In the 2011 assembly polls, the Trinamool - then an ally of the Congress and the Socialist Unity Centre of India (Communist) - had bulldozed all opposition to capture 46 seats. The SUCI-C had bagged one.

The Left Front had won only six, with the Communist Party of India-Marxist (CPI-M)getting four, and the Revolutionary Socialist Party and the All India Forward Bloc one each.

Nearly 1.24 crore (1,23,97,832) voters across 14,642 polling stations, including 77 auxiliary booths, are eligible to decide the fate of 349 candidates -- 43 of them female. The Election Commission will use 16,838 EVMs and 1,024 Voter-verified paper audit trail (VVPAT).

The Trinamool and the Bharatiya Janata Party (BJP) are contesting in all the seats.

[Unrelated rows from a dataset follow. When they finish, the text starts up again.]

Relaxed structures from a DFT study of Mo on S's site beside a vacancy of S in the same plane in free-standing monolayer 2H-MoS2

They can include metastable forms and reference structures, such as a clean host or a free molecule. Learned potentials proposed many of the starting structures, and made any amorphous part.

A slab (Mo37S70, net moment 2 μB), relaxed in rev-vdW-DF2:
107
Lattice="19.0201 0 0 -9.5101 16.4719 0 0 0 19" pbc="T T F"
S 0.024 1.791 7.729
S -1.594 4.668 7.752
S 3.232 1.795 7.925
S 15.764 1.776 7.865
S 1.596 4.651 7.909
S -3.202 7.368 7.939
S 14.226 4.582 7.961
S 0.025 7.342 7.977
S -4.77 10.085 8.047
S -1.573 10.098 8.034
S -7.917 15.535 7.982
S -4.715 15.539 8.027
S 7.925 15.534 7.998
S 6.361 1.841 8.073
S 9.518 1.839 8.108
S 12.68 1.84 8.075
S 4.741 4.598 8.083
S 7.912 4.583 8.123
S 11.075 4.576 8.093
S 3.183 7.302 8.107
S 6.327 7.316 8.138
S 9.487 7.317 8.119
S 12.65 7.323 8.058
S 4.756 10.048 8.136
S 1.605 10.058 8.094
S 7.91 10.053 8.126
S 11.077 10.062 8.09
S -6.344 12.808 8.055
S -3.154 12.818 8.059
S 0.023 12.818 8.089
S 3.18 12.798 8.116
S 6.339 12.795 8.104
S 9.499 12.794 8.071
S 4.747 15.535 8.068
S -1.558 15.563 8.084
S 1.598 15.559 8.101
Mo -1.531 2.797 9.2
Mo 1.517 2.749 9.34
Mo -0.085 5.432 9.433
Mo -3.136 5.494 9.412
Mo 0.005 0.093 9.483
Mo -1.595 8.216 9.539
Mo -6.346 16.463 9.539
Mo 6.341 0 9.628
Mo 12.71 0.014 9.647
Mo 15.896 0.028 9.554
Mo 4.721 2.742 9.596
Mo 14.35 2.775 9.552
Mo 3.106 5.442 9.631
Mo 12.703 5.488 9.614
Mo -4.751 8.232 9.587
Mo 1.564 8.198 9.634
Mo -6.342 10.987 9.634
Mo -3.169 10.979 9.614
Mo 0.001 10.972 9.64
Mo -7.935 13.746 9.605
Mo -4.753 13.728 9.616
Mo -1.578 13.727 9.645
Mo 7.94 13.751 9.631
Mo 9.524 0.005 9.667
Mo 7.921 2.744 9.673
Mo 11.118 2.754 9.664
Mo 6.313 5.48 9.691
Mo 9.51 5.489 9.685
Mo 4.737 8.215 9.705
Mo 7.916 8.23 9.702
Mo 11.093 8.234 9.659
Mo 3.167 10.969 9.688
Mo 6.34 10.982 9.696
Mo 9.508 10.985 9.667
Mo 1.597 13.729 9.672
Mo 4.771 13.734 9.668
S 3.006 1.834 11.045
S 16.167 1.952 11.05
S 1.222 4.366 11.127
S 14.421 4.589 11.095
S -3.127 7.231 11.081
S -0.086 7.189 11.092
S -7.968 15.657 11.109
S 7.997 15.68 11.132
S 6.287 1.826 11.198
S 9.526 1.835 11.235
S 12.785 1.872 11.179
Mo -0.262 2.38 11.225
S 4.679 4.528 11.21
S 11.143 4.583 11.225
S 3.105 7.255 11.226
S 12.719 7.312 11.187
S -4.742 10.047 11.179
S -1.596 10.014 11.162
S 1.555 10.024 11.221
S 11.11 10.073 11.222
S -6.349 12.838 11.185
S -3.177 12.803 11.192
S -0.004 12.799 11.218
S 3.181 12.819 11.243
S 6.369 12.849 11.234
S 9.523 12.851 11.204
S -4.789 15.573 11.16
S -1.593 15.558 11.213
S 1.615 15.574 11.229
S 4.828 15.612 11.185
S 7.915 4.564 11.251
S 6.323 7.302 11.271
S 9.525 7.319 11.252
S 4.745 10.059 11.265
S 7.934 10.075 11.258

A slab (Mo82S160, net moment 2 μB), relaxed in r2SCAN+rVV10:
242
Lattice="28.5506 0 0 -14.2753 24.7256 0 0 0 19" pbc="T T F"
S 0.022 1.792 7.694
S -1.596 4.669 7.717
S 25.296 1.778 7.838
S 3.234 1.794 7.9
S 23.754 4.581 7.934
S 1.596 4.659 7.877
S -3.204 7.381 7.91
S 0.023 7.354 7.948
S 22.176 7.331 8.043
S -4.776 10.103 8.046
S -1.58 10.116 8.027
S -12.677 23.781 7.956
S -9.476 23.782 8.022
S 12.685 23.785 7.969
S 6.363 1.84 8.072
S 9.524 1.84 8.143
S 19.036 1.833 8.141
S 22.204 1.838 8.068
S 4.745 4.603 8.073
S 7.922 4.59 8.147
S 20.603 4.575 8.089
S 3.187 7.312 8.096
S 19.013 7.323 8.123
S 1.604 10.073 8.094
S 20.6 10.08 8.103
S -6.354 12.834 8.105
S -3.171 12.846 8.089
S 0.015 12.837 8.111
S 19.021 12.822 8.134
S -7.934 15.57 8.125
S -4.754 15.579 8.121
S -1.574 15.581 8.132
S 17.439 15.562 8.138
S -9.516 18.307 8.112
S -6.335 18.314 8.122
S -3.158 18.322 8.14
S 12.679 18.302 8.133
S 15.856 18.301 8.114
S -11.099 21.044 8.062
S -7.911 21.049 8.092
S 14.269 21.04 8.06
S -4.74 21.063 8.129
S 7.93 21.056 8.141
S 11.099 21.05 8.097
S -6.319 23.808 8.102
S 6.345 23.81 8.132
S 9.503 23.791 8.059
S 12.694 1.838 8.173
S 15.865 1.835 8.172
S 11.097 4.585 8.178
S 14.27 4.58 8.18
S 17.44 4.577 8.155
S 6.338 7.327 8.158
S 9.506 7.327 8.186
S 12.677 7.325 8.189
S 15.847 7.323 8.17
S 4.762 10.06 8.162
S 7.924 10.066 8.192
S 11.091 10.068 8.196
S 14.26 10.068 8.182
S 17.43 10.071 8.15
S 3.183 12.816 8.157
S 6.345 12.81 8.188
S 9.509 12.811 8.195
S 12.676 12.812 8.185
S 15.847 12.815 8.162
S 1.6 15.573 8.158
S 4.766 15.563 8.181
S 7.929 15.559 8.187
S 11.094 15.558 8.176
S 14.264 15.558 8.156
S 0.015 18.322 8.16
S 3.184 18.317 8.176
S 6.348 18.311 8.177
S 9.513 18.307 8.16
S -1.57 21.068 8.158
S 1.599 21.067 8.172
S 4.766 21.063 8.168
S -3.156 23.815 8.15
S 0.011 23.816 8.171
S 3.18 23.813 8.167
Mo -1.527 2.8 9.153
Mo 1.511 2.756 9.293
Mo 0.003 0.09 9.436
Mo -0.086 5.436 9.385
Mo -3.135 5.501 9.366
Mo 25.432 0.031 9.52
Mo 23.886 2.778 9.52
Mo -1.597 8.221 9.505
Mo -11.116 24.717 9.507
Mo 6.332 0 9.618
Mo 22.246 0.021 9.639
Mo 4.711 2.743 9.57
Mo 3.099 5.446 9.6
Mo 22.241 5.492 9.584
Mo -4.751 8.235 9.558
Mo 1.559 8.199 9.606
Mo 20.628 8.238 9.645
Mo -6.342 10.986 9.641
Mo -3.173 10.983 9.607
Mo -0.006 10.973 9.631
Mo -12.7 22.001 9.58
Mo -9.52 21.981 9.613
Mo 12.709 22.009 9.6
Mo 9.511 0.001 9.688
Mo 12.692 0.003 9.721
Mo 15.874 0.005 9.727
Mo 19.059 0.011 9.704
Mo 7.906 2.743 9.678
Mo 11.094 2.747 9.721
Mo 14.28 2.749 9.732
Mo 17.467 2.751 9.713
Mo 20.658 2.759 9.657
Mo 6.303 5.479 9.688
Mo 9.496 5.488 9.728
Mo 12.682 5.492 9.74
Mo 15.867 5.494 9.726
Mo 19.053 5.494 9.681
Mo 4.728 8.213 9.702
Mo 7.909 8.228 9.739
Mo 11.091 8.235 9.749
Mo 14.272 8.238 9.738
Mo 17.451 8.239 9.705
Mo 3.156 10.966 9.696
Mo 6.329 10.972 9.739
Mo 12.683 10.985 9.745
Mo 15.859 10.987 9.722
Mo 19.035 10.987 9.685
Mo -7.931 13.736 9.678
Mo -4.758 13.735 9.661
Mo -1.586 13.731 9.666
Mo 1.584 13.727 9.698
Mo 4.753 13.726 9.733
Mo 7.925 13.73 9.748
Mo 11.098 13.735 9.743
Mo 14.272 13.737 9.725
Mo 17.446 13.737 9.701
Mo -9.519 16.487 9.681
Mo -6.344 16.484 9.679
Mo -3.17 16.483 9.687
Mo 0.004 16.482 9.706
Mo 3.176 16.482 9.728
Mo 6.347 16.483 9.739
Mo 9.519 16.488 9.732
Mo 12.689 16.489 9.713
Mo 15.859 16.489 9.693
Mo -11.107 19.241 9.652
Mo -7.932 19.233 9.665
Mo -4.756 19.232 9.686
Mo -1.581 19.233 9.709
Mo 1.594 19.234 9.726
Mo 4.769 19.237 9.73
Mo 7.942 19.241 9.717
Mo 11.113 19.247 9.688
Mo 14.276 19.243 9.659
Mo -6.346 21.98 9.663
Mo -3.17 21.981 9.702
Mo 0.008 21.982 9.724
Mo 3.187 21.986 9.726
Mo 6.366 21.992 9.704
Mo 9.541 21.999 9.657
Mo 9.506 10.981 9.753
S 2.987 1.836 10.996
S 25.708 1.957 10.996
S 23.965 4.593 11.045
S -3.124 7.229 11.032
S -0.094 7.183 11.041
S 1.222 4.374 11.067
S -1.601 10.004 11.132
S -9.571 23.835 11.132
S -12.741 23.918 11.062
S 12.769 23.941 11.082
S 6.26 1.825 11.175
S 19.091 1.851 11.246
S 22.336 1.882 11.15
Mo -0.251 2.372 11.182
S 4.656 4.524 11.176
S 20.698 4.592 11.199
S 3.085 7.246 11.193
S 19.071 7.325 11.233
S 22.26 7.31 11.15
S -4.737 10.033 11.157
S 1.537 10.008 11.199
S 20.646 10.06 11.212
S -6.335 12.804 11.215
S -3.173 12.788 11.199
S -0.018 12.783 11.219
S 19.045 12.818 11.244
S -1.593 15.549 11.241
S -7.93 15.569 11.235
S -4.76 15.557 11.231
S 17.452 15.579 11.247
S -9.525 18.335 11.221
S -6.353 18.319 11.232
S -3.179 18.311 11.249
S 12.705 18.347 11.243
S 15.864 18.345 11.224
S -11.126 21.109 11.169
S -7.954 21.079 11.202
S -4.775 21.067 11.239
S 7.973 21.098 11.248
S 11.148 21.121 11.205
S 14.288 21.118 11.171
S -6.382 23.816 11.211
S 6.406 23.845 11.237
S 9.609 23.88 11.155
S 9.48 1.825 11.251
S 12.683 1.831 11.28
S 15.883 1.839 11.28
S 7.879 4.556 11.252
S 11.083 4.57 11.285
S 14.282 4.578 11.288
S 17.483 4.585 11.263
S 6.295 7.289 11.268
S 9.493 7.309 11.295
S 12.686 7.32 11.298
S 15.878 7.326 11.279
S 4.717 10.038 11.269
S 7.908 10.056 11.301
S 11.097 10.067 11.306
S 14.282 10.072 11.291
S 17.466 10.071 11.26
S 3.148 12.792 11.264
S 6.329 12.807 11.296
S 9.512 12.819 11.304
S 12.693 12.825 11.294
S 15.871 12.825 11.272
S 1.577 15.553 11.266
S 4.754 15.562 11.289
S 7.934 15.573 11.296
S 11.111 15.581 11.286
S 14.283 15.584 11.266
S -0.002 18.31 11.269
S 3.178 18.317 11.284
S 6.36 18.328 11.285
S 9.539 18.342 11.268
S -1.591 21.063 11.267
S 1.596 21.068 11.28
S 4.786 21.081 11.275
S -3.188 23.811 11.259
S 0.005 23.814 11.279
S 3.202 23.824 11.274

A slab (Mo37S70, charge -1, net moment 1 μB), relaxed in rev-vdW-DF2:
107
Lattice="19.0201 0 0 -9.5101 16.4719 0 0 0 19" pbc="T T F"
S 0.047 1.773 7.724
S -1.598 4.667 7.747
S 3.241 1.788 7.933
S 15.748 1.775 7.856
S 1.564 4.641 7.934
S -3.204 7.386 7.937
S 14.233 4.585 7.97
S 0.02 7.352 7.977
S -1.575 10.114 8.032
S -7.91 15.53 7.991
S -4.711 15.539 8.034
S 7.925 15.523 7.987
S 6.365 1.839 8.081
S 9.521 1.84 8.116
S 12.681 1.843 8.078
S 4.736 4.594 8.086
S 7.912 4.582 8.132
S 11.077 4.576 8.1
S 3.174 7.3 8.111
S 6.324 7.313 8.145
S 9.487 7.315 8.13
S 12.651 7.324 8.067
S 4.751 10.044 8.141
S 7.91 10.049 8.134
S -4.771 10.091 8.054
S 1.6 10.057 8.1
S 11.079 10.061 8.1
S -6.342 12.809 8.065
S -3.154 12.825 8.067
S 0.022 12.824 8.093
S 3.175 12.796 8.118
S 6.335 12.788 8.105
S 9.503 12.79 8.077
S 4.74 15.532 8.062
S -1.557 15.565 8.091
S 1.596 15.562 8.105
Mo -1.512 2.777 9.184
Mo 1.522 2.723 9.356
Mo -3.114 5.523 9.403
Mo 15.897 0.016 9.543
Mo -0.002 0.081 9.479
Mo -0.14 5.472 9.451
Mo -1.599 8.237 9.538
Mo -6.336 16.463 9.548
Mo 6.344 0 9.637
Mo 12.71 0.014 9.647
Mo 4.725 2.739 9.602
Mo 14.353 2.779 9.551
Mo 3.098 5.439 9.625
Mo 12.706 5.488 9.617
Mo -4.749 8.238 9.591
Mo 1.557 8.197 9.639
Mo -6.341 10.988 9.644
Mo -3.169 10.987 9.619
Mo -0.001 10.979 9.644
Mo -7.933 13.745 9.613
Mo -4.751 13.731 9.625
Mo 7.938 13.746 9.627
Mo 9.525 0.006 9.675
Mo 7.923 2.743 9.682
Mo 11.12 2.754 9.67
Mo 6.308 5.476 9.697
Mo 9.511 5.486 9.694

The Left Front, which has tied up with the Indian National Congress, is in the fray in 37 seats - CPI-M in 31, AIFB - in three, RSP - two and Communist Party of India - one. The Congress has nominated 14 candidates. The combine has lent support to the Nationalist Congress Party in one seat, and is backing an independent Ambikesh Mahapatra - a professor who was arrested for forwarding cartoons of the chief minister in 2012 - in the Behala East constituency.

Over the past five years, the Trinamool has come up with spectacular electoral successes in the region, be it the assembly polls, or elections to the Lok Sabha, civic or rural bodies.

However, the opposition Congress-Left Front is hoping to put up a better showing, on the strength of the alliance arithmetic and the furore created over the Narada videos.

State ministers and party heavyweights Firhad Hakim, Subrata Mukherjee, city mayor Sovon Chatterjee and Iqbal Ahmed - all contesting the polls - were among the leaders allegedly shown taking money in return for doling out favours to a fictitious company.

The Narada footage has dominated the election campaign, with the ruling party battling corruption charges levelled by the opposition, and seemingly jittery over the likely fallout in the urban areas, especially Kolkata.

Besides, the alliance chemistry of the LF-Congress combine, has made a number of constituencies in Hooghly and South 24 Parganas a close call.

All eyes will be on south Kolkata's Bhawanipur, where Mamata Banerjee -- seeking re-election -- is facing a challenge from Left Front-backed Congress nominee Deepa Dasmunshi and Netaji Subhas Chandra Bose's grandnephew Chandra Kumar Bose of the BJP.

Elsewhere, prominent candidates include ministers Arup Biswas and Manish Gupta -- both from Trinamool -- and CPI-M state secretariat members Rabin Deb and Sujan Chakraborty.

Another star candidate is Abdur Rezzak Mollah, a high-profile minister during the Left Front regime, who is contesting on a Trinamool ticket from Bhangore in South 24 Parganas.

Celebrated actress Debasree, the sitting legislator from Raidighi in South 24 Parganas, is taking on CPI-M heavyweight and former state minister Kanti Ganguly.

As part of fool-proof measures for ensuring free and fair polls, the Election Commission has decided to strictly enforce prohibitory orders under section 144 of the Indian Penal Code on Saturday to prevent unlawful assembly.

As many as 680 companies of central forces have been deployed, besides thousands of city and state police personnel, quick response and night intervention teams and flying squads.